I don't think the sentence is appropriate for describing your knowledge of French. "Really" is one of those squishy adverbs that gets inserted into sentences because people like to insert phatic ("of, relating to, or being speech used for social or emotive purposes rather than for communicating information": m-w.com) remarks because they want to emphasize something that doesn't need emphasizing.
You're not pretending to know French, but you are actually managing to read French newspapers with the help of a dictionary. I know how to read a little bit of French and am learning more every day because I read a French newspaper with a dictionary. That's how my first father-in-law learned to read English after he arrived from Europe during WWII: The New York Times and a dictionary.
In some PhD programs, that's the only language requirement: a reading knowledge of works in your field. I read anthropology books in French without any trouble, but old literary ( Les Misérables as opposed to popular, e.g., Le Petit Prince) novels were beyond my comprehension. I could read the newspaper with the help of a dictionary, and I could read French subtitles in non-French films. I could speak sufficient French to call myself fluent (the words flowed without my having to search for them, and my sentences usually sounded natural, so I wasn't dismissed as a barbarian -- or thrown out of taxicabs, like some of my friends who tried to speak French in France), but my vocabulary was too small to claim more than basic fluency in everyday French and a few specialized topics. I did know French, but I wouldn't say that "I really knew French", because to me that implies being as proficient as a high school graduate (I think the average level of English proficiency in the USA is 9th grade). I wasn't that good at French.

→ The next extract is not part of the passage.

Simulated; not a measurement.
{"formula": "Ca3Ce2UAs6", "space_group": "C2/m", "property": "electric field gradients and quadrupole couplings", "method": {"name": "r²SCAN+rVV10", "program": "dft", "known_error": "In our tests on 74 crystals, none a known magnet or with a U, 83 quadrupole couplings lay typically 10% from the measured ones, but small ones can be far off, and in four salts with nearly degenerate d orbitals Fe's Mössbauer splittings were mostly 1.6 to 3 times too large."}, "notes": ["The gradients are for atoms at rest. Vzz is the tensor's principal value of largest size. A coupling is the size of eQVzz/h, for the isotope's tabulated quadrupole moment Q (Stone, IAEA, INDC(NDS)-0833, 2021). A site's number counts its element's sites in the structure's order.", "Spin–orbit coupling is left out, which can move the gradients at and beside Ce and U. In our tests it moved some heavy elements' by next to nothing, and Bi's in Bi₂Se₃ by over half.", "The gradients are those of the magnetic state, whose order, uneven filling of the orbitals or slight distortion can give a site a gradient or an asymmetry that the structure's symmetry forbids. Where it makes a site's atoms differ, the largest is given. An NQR line leaves out the hyperfine field of that order, which would split it.", "The remaining notes are on the crystal's structure and ground state.", "r²SCAN leaves the 4f electron of trivalent Ce at the Fermi level, which can make an insulator a metal. A partly filled 4f shell has several states in r²SCAN, and a calculation can end in one that is up to 0.1 eV per atom above the lowest.", "A partly filled 5f shell has several states in r²SCAN, and a calculation can end in one that is up to 0.1 eV per atom above the lowest, with another gap and another ranking of the magnetic orders. In our tests, r²SCAN's volumes for metals with moments on uranium ran from 4% too small to 7% too large.", "r²SCAN+rVV10 can give a metal moments that are too large, or that the real one lacks, and can choose the wrong order."], "caution": "Some of these results are doubtful; see the notes after them.", "structure": {"cell": {"a": 7.315, "b": 12.668, "c": 7.219, "beta": 109.76}, "sites": [["Ca", "2a", 0, 0, 0], ["Ca", "4g", 0, 0.3311, 0], ["Ce", "4h", 0, 0.1664, 0.5], ["U", "2d", 0, 0.5, 0.5], ["As", "4i", 0.257, 0, 0.7333], ["As", "8j", 0.2392, 0.3391, 0.7351]], "relaxed_in": "r²SCAN+rVV10", "starting_structure": "a calculated one from the Alexandria database"}, "values": {"sites": {"Ca1": {"Vzz_1e21_V_per_m2": 1.18, "asymmetry": 0.66, "isotope": "43Ca", "quadrupole_coupling_size_MHz": 1.17, "highest_NQR_line_MHz": 0.239}, "Ca2": {"Vzz_1e21_V_per_m2": -0.71, "asymmetry": 0.16, "isotope": "43Ca", "quadrupole_coupling_size_MHz": 0.7, "highest_NQR_line_MHz": 0.15}, "Ce": {"Vzz_1e21_V_per_m2": null}, "U": {"Vzz_1e21_V_per_m2": null}, "As1": {"Vzz_1e21_V_per_m2": 1.16, "asymmetry": 0.65, "Vzz_axis": "at 46° to its shortest bond (to U)", "isotope": "75As", "quadrupole_coupling_size_MHz": 8.7, "highest_NQR_line_MHz": 4.65}, "As2": {"Vzz_1e21_V_per_m2": 1.26, "asymmetry": 0.54, "Vzz_axis": "at 46° to its shortest bond (to U)", "isotope": "75As", "quadrupole_coupling_size_MHz": 9.48, "highest_NQR_line_MHz": 4.96}}}, "ground_state": {"method": "r²SCAN+rVV10", "program": "dft", "energy_above_hull_meV_per_atom": 3, "magnetic_order": "antiferromagnetic"}, "notes_on_the_results": {"notes": ["In 10²¹ V/m², Vzz comes out as +3.55 (asymmetry 0.03) at Ce and +6.35 (asymmetry 0.23) at U. That isn't given as a value, since the f shell may be partly filled, and this calculation can't be relied on for which of its orbitals are filled.", "By Löwdin's projections, As1's p orbital along the axis of Vzz holds 1.30 electrons, and the two across it 1.31 each on average; As2's p orbital along the axis of Vzz holds 1.31 electrons, and the two across it 1.32 each on average. These counts move charge from anions to cations, so they compare only between sites with like neighbours, and to about 0.03 electron. In our tests an imbalance of under 0.2 electron followed the gradient poorly.", "At Ca1 and Ca2, a coarser mesh of k-points may change the gradient by up to a quarter, or by 0.04 × 10²¹ V/m² where it is small.", "The remaining notes are on the crystal's structure and ground state.", "The ground state's moments on uranium are the spins alone, without the orbital moments that spin–orbit coupling brings. The real moments on uranium, and their order, may be quite different, and in many such metals they vanish.", "The ground state's Fermi level lies less than 0.1 eV above a gap of about 0.5 eV, with 2 electrons between them for every 24 atoms, and less than 0.1 eV below a gap of about 0.3 eV, with 2 holes between them for every 24 atoms. DFT can miss strong correlation in the 5f bands of uranium, so the real states at the Fermi level may be quite different."]}, "run_times": {"this_property": ["r²SCAN+rVV10 single point with electric field gradients, 2 runs (24 atoms, spin-polarised): 8.2 min (144 k-points) and 17 min (300 k-points) on 16 vCPUs (Intel Xeon).", "r²SCAN+rVV10 single point (24 atoms, 144 k-points, spin-polarised): 9.0 min on 16 vCPUs (Intel Xeon).", "Together these used 9.0 vCPU-hours."]}}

A professional linguist can tell you whether "really" modifies "know" or "not really" is a phrasal adverb that modifies the whole sentence. It's not an interesting question to this amateur linguist (I think "really" modifies "know"), simply because what it does has no effect on how people understand the sentence.
That you need a dictionary to read the newspaper says all that need be said about your French reading skills and your French reading vocabulary. Really!